Free at last: Accuser recants testimony

By: Maria-Paula 

Keshawn Clarence Duffy, 39, a man who was meant to spend the rest of his life in prison on two sexual abuse convictions in 2019 was recently released from prison after six years. The charges were based on a 13-year-old boy accuser who has since recanted his trial testimony. 

Duffy was initially convicted to two counts of forcible sodomy on his then 11-year-old accuser and sentenced to two consecutive life terms. Virginia law carries mandatory life sentences for forcible sodomy convictions when the victim is younger than 13.  

14 months post the trial in 2020, on March 18 in Hampton, the boy recanted his statement during an evidentiary hearing and stated under oath that Duffy had never sexually assaulted him. However, since recantations are given the benefit of doubt under Virginia law, it took close to four years for the new testimony to be acted upon in a courtroom.  

“I was never sexually assaulted by Keshawn Duffy,” said the teen before Circuit Court Judge William S. Moore Jr., according to court documents. 

Now 18, the teen explained that he felt coerced by his mother who was Duffy’s ex-girlfriend, to testify against Duffy. He said that his mother asked him several times if Duffy had abused him, but his answer was always a no. In addition, he said his mother would get angry when he denied the assault, which eventually drove him to falsely affirm it. 

“She would get mad, and then I’d get scared she was going to beat me or hit me because I kept saying no, so it was just a fear of like my mom that made me finally say yes,” the teen narrated in court. “And then she’d get mad, and then I’d get scared she was going to beat me or hit me because I kept saying no,” the teen testified in March. “So, it was just a fear of like my mom that made me finally say yes.” 

The teen went ahead to testify that although his mother never came out directly and told him to say Duffy abused him, she would insinuate that in different ways. He said as the kid he was, his kid brain picked what he thought his mother wanted him to say.  

Following a temporary detention order in June 2020, the teens mother was committed to mental health treatment leading the teen and his younger brothers into foster care. 

Virginia Attorney General’s Office on the other hand said it’s convinced the teen lied at trial and is now telling the truth. In April, the office joined Duffy’s innocence petition which is now pending with the Virginia Court of Appeal.  

A ruling from the Court of Appeal still questioning Duffy’s ruling is months away despite a call for his release from prison pending the appellate court ruling. 

After his release, Duffy expressed gratitude towards God, his family and his legal team as he walked out of the Hampton Jail Annex along Pembroke Avenue.  

“I just want to thank God first and foremost and thank my family for sticking beside me.

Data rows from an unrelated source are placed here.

A fitted model's guesses for known or invented materials (not first-principles results):

amorphous Ge25Sb9Se66 | ML-HSE06 (remark: a learned potential made the glass) | predicted gap without tail states 2.26 eV
amorphous As59Al25Y16 oxynitride with 28% N | ML-HSE06 (remark: a learned potential made the glass) | predicted gap with tail states 3.73 eV
S<sub>0.7</sub>Ge<sub>0.16</sub>Si<sub>0.14</sub> glass | ML-HSE06 (remark: a learned potential made the glass) | predicted gap without tail states 3.28 eV
Te<sub>0.57</sub>Ge<sub>0.25</sub>As<sub>0.18</sub> glass | ML-r2SCAN+D3 (remark: a learned potential made the glass) | predicted gap without tail states 0.98 eV
As<sub>0.36</sub>Se<sub>0.3</sub>Sb<sub>0.21</sub>Te<sub>0.13</sub> glass | ML-HSE06 (remark: a learned potential made the glass) | predicted gap without tail states 1.64 eV
amorphous Si79Ta17Y4 oxynitride with 39% N | ML-r²SCAN (remark: a learned potential made the glass) | predicted gap with tail states 2.43 eV
aluminum silicon yttrium tantalum oxynitride glass (Si/(Al+Si+Y+Ta) = 0.22, Y/(Al+Si+Y+Ta) = 0.18, Ta/(Al+Si+Y+Ta) = 0.06, N/(N+O) = 0.2) | ML-HSE06 (remark: a learned potential made the glass) | predicted gap with tail states 4.37 eV
aluminum silicon scandium oxynitride glass (Si/(Al+Si+Sc) = 0.31, Sc/(Al+Si+Sc) = 0.13, N/(N+O) = 0.37) | ML-r²SCAN (remark: a learned potential made the glass) | predicted gap with tail states 3.09 eV
scandium silicon oxynitride glass (Si/(Sc+Si) = 0.34, N/(N+O) = 0.19) | ML-r²SCAN (remark: a learned potential made the glass) | predicted gap with tail states 3.33 eV
Te<sub>0.39</sub>Ge<sub>0.38</sub>Sb<sub>0.23</sub> glass | ML-r2SCAN+D3 (remark: a learned potential made the glass) | predicted gap without tail states 0.96 eV
amorphous Te25Si26Se43S6 | ML-r2SCAN+D3 (remark: a learned potential made the glass) | predicted gap without tail states 1.75 eV
Si<sub>0.95</sub>Y<sub>0.05</sub>O<sub>1.98</sub> glass | ML-r²SCAN (remark: a learned potential made the glass) | predicted gap with tail states 5.18 eV
Se<sub>0.54</sub>As<sub>0.4</sub>Ge<sub>0.06</sub> glass | ML-r2SCAN+D3 (remark: a learned potential made the glass) | predicted gap without tail states 1.70 eV
amorphous As7Si4Se39Te50 | ML-HSE06 (remark: a learned potential made the glass) | predicted gap without tail states 1.47 eV
melt-quenched amorphous 39La2O3–35Sc2O3–26Y2O3 (mol%) | ML-HSE06 (remark: a learned potential made the glass) | predicted gap with tail states 4.88 eV
Te<sub>0.61</sub>Ge<sub>0.2</sub>Se<sub>0.12</sub>Si<sub>0.07</sub> glass | ML-HSE06 (remark: a learned potential made the glass) | predicted gap without tail states 1.43 eV
Se<sub>0.67</sub>Sn<sub>0.26</sub>Ga<sub>0.07</sub> glass | ML-r2SCAN+D3 (remark: a learned potential made the glass) | predicted gap without tail states 1.21 eV
amorphous Sb54Te46 | ML-r2SCAN+D3 (remark: a learned potential made the glass) | predicted gap without tail states 0.90 eV
amorphous Al54As36La10 oxide | ML-HSE06 (remark: a learned potential made the glass) | predicted gap with tail states 5.03 eV
amorphous As16Sc29Ga14S41 | ML-HSE06 (remark: a learned potential made the glass) | predicted gap without tail states 2.69 eV
amorphous Ge23Sb5S72 | ML-r2SCAN+D3 (remark: a learned potential made the glass) | predicted gap without tail states 2.34 eV
Si<sub>0.88</sub>Mg<sub>0.12</sub>O<sub>1.88</sub> glass | ML-r²SCAN (remark: a learned potential made the glass) | predicted gap with tail states 4.74 eV
aluminum germanium titanium oxynitride glass (Ge/(Al+Ge+Ti) = 0.44, Ti/(Al+Ge+Ti) = 0.07, N/(N+O) = 0.28) | ML-HSE06 (remark: a learned potential made the glass) | predicted gap with tail states 3.64 eV
S<sub>0.54</sub>Sb<sub>0.2</sub>Te<sub>0.2</sub>Si<sub>0.06</sub> glass | ML-r2SCAN+D3 (remark: a learned potential made the glass) | predicted gap without tail states 1.32 eV
amorphous S37Te63 | ML-r2SCAN+D3 (remark: a learned potential made the glass) | predicted gap without tail states 0.95 eV
amorphous Mg87Al13 oxynitride with 29% N | ML-r²SCAN (remark: a learned potential made the glass) | predicted gap with tail states 2.22 eV
Ga<sub>0.54</sub>Sc<sub>0.46</sub>O<sub>1.5</sub> glass | ML-HSE06 (remark: a learned potential made the glass) | predicted gap with tail states 4.62 eV
yttrium silicon tantalum oxynitride glass (Si/(Y+Si+Ta) = 0.43, Ta/(Y+Si+Ta) = 0.09, N/(N+O) = 0.34) | ML-HSE06 (remark: a learned potential made the glass) | predicted gap with tail states 4.05 eV
silicon aluminum scandium magnesium oxynitride glass (Al/(Si+Al+Sc+Mg) = 0.27, Sc/(Si+Al+Sc+Mg) = 0.22, Mg/(Si+Al+Sc+Mg) = 0.09, N/(N+O) = 0.13) | ML-r²SCAN (remark: a learned potential made the glass) | predicted gap with tail states 3.52 eV
Te<sub>0.58</sub>Ge<sub>0.42</sub> glass | ML-r2SCAN+D3 (remark: a learned potential made the glass) | predicted gap without tail states 0.91 eV
amorphous Al68Si32 oxynitride with 29% N | ML-HSE06 (remark: a learned potential made the glass) | predicted gap with tail states 4.28 eV
amorphous Al36Sc34Ta26Si4 oxide | ML-r²SCAN (remark: a learned potential made the glass) | predicted gap with tail states 3.95 eV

I thank my lawyer, David Hargett, and his team for getting this done and the Attorney General for being willing to listen to the truth. And I’m just ready to get on with life,” Duffy said.  

Virginia Attorney General Jason Miyares and Jeremy J. Key, special assistant to the Attorney general, agreed in different statements to the Commonweath’s concession that the recantation is material and that “no rational trier of fact would find proof of Mr. Duffy’s guilt beyond reasonable doubt. 

In a statement, Virginia Attorney General Miyares said: 

“A free and just society owns up to its wrongdoings and has steps to correct them. Virginia’s writ of actual innocence process is intended to right those wrongs. It’s never too late to deliver justice, and I’m proud to stand alongside Keshawn Duffy in his fight for his innocence.”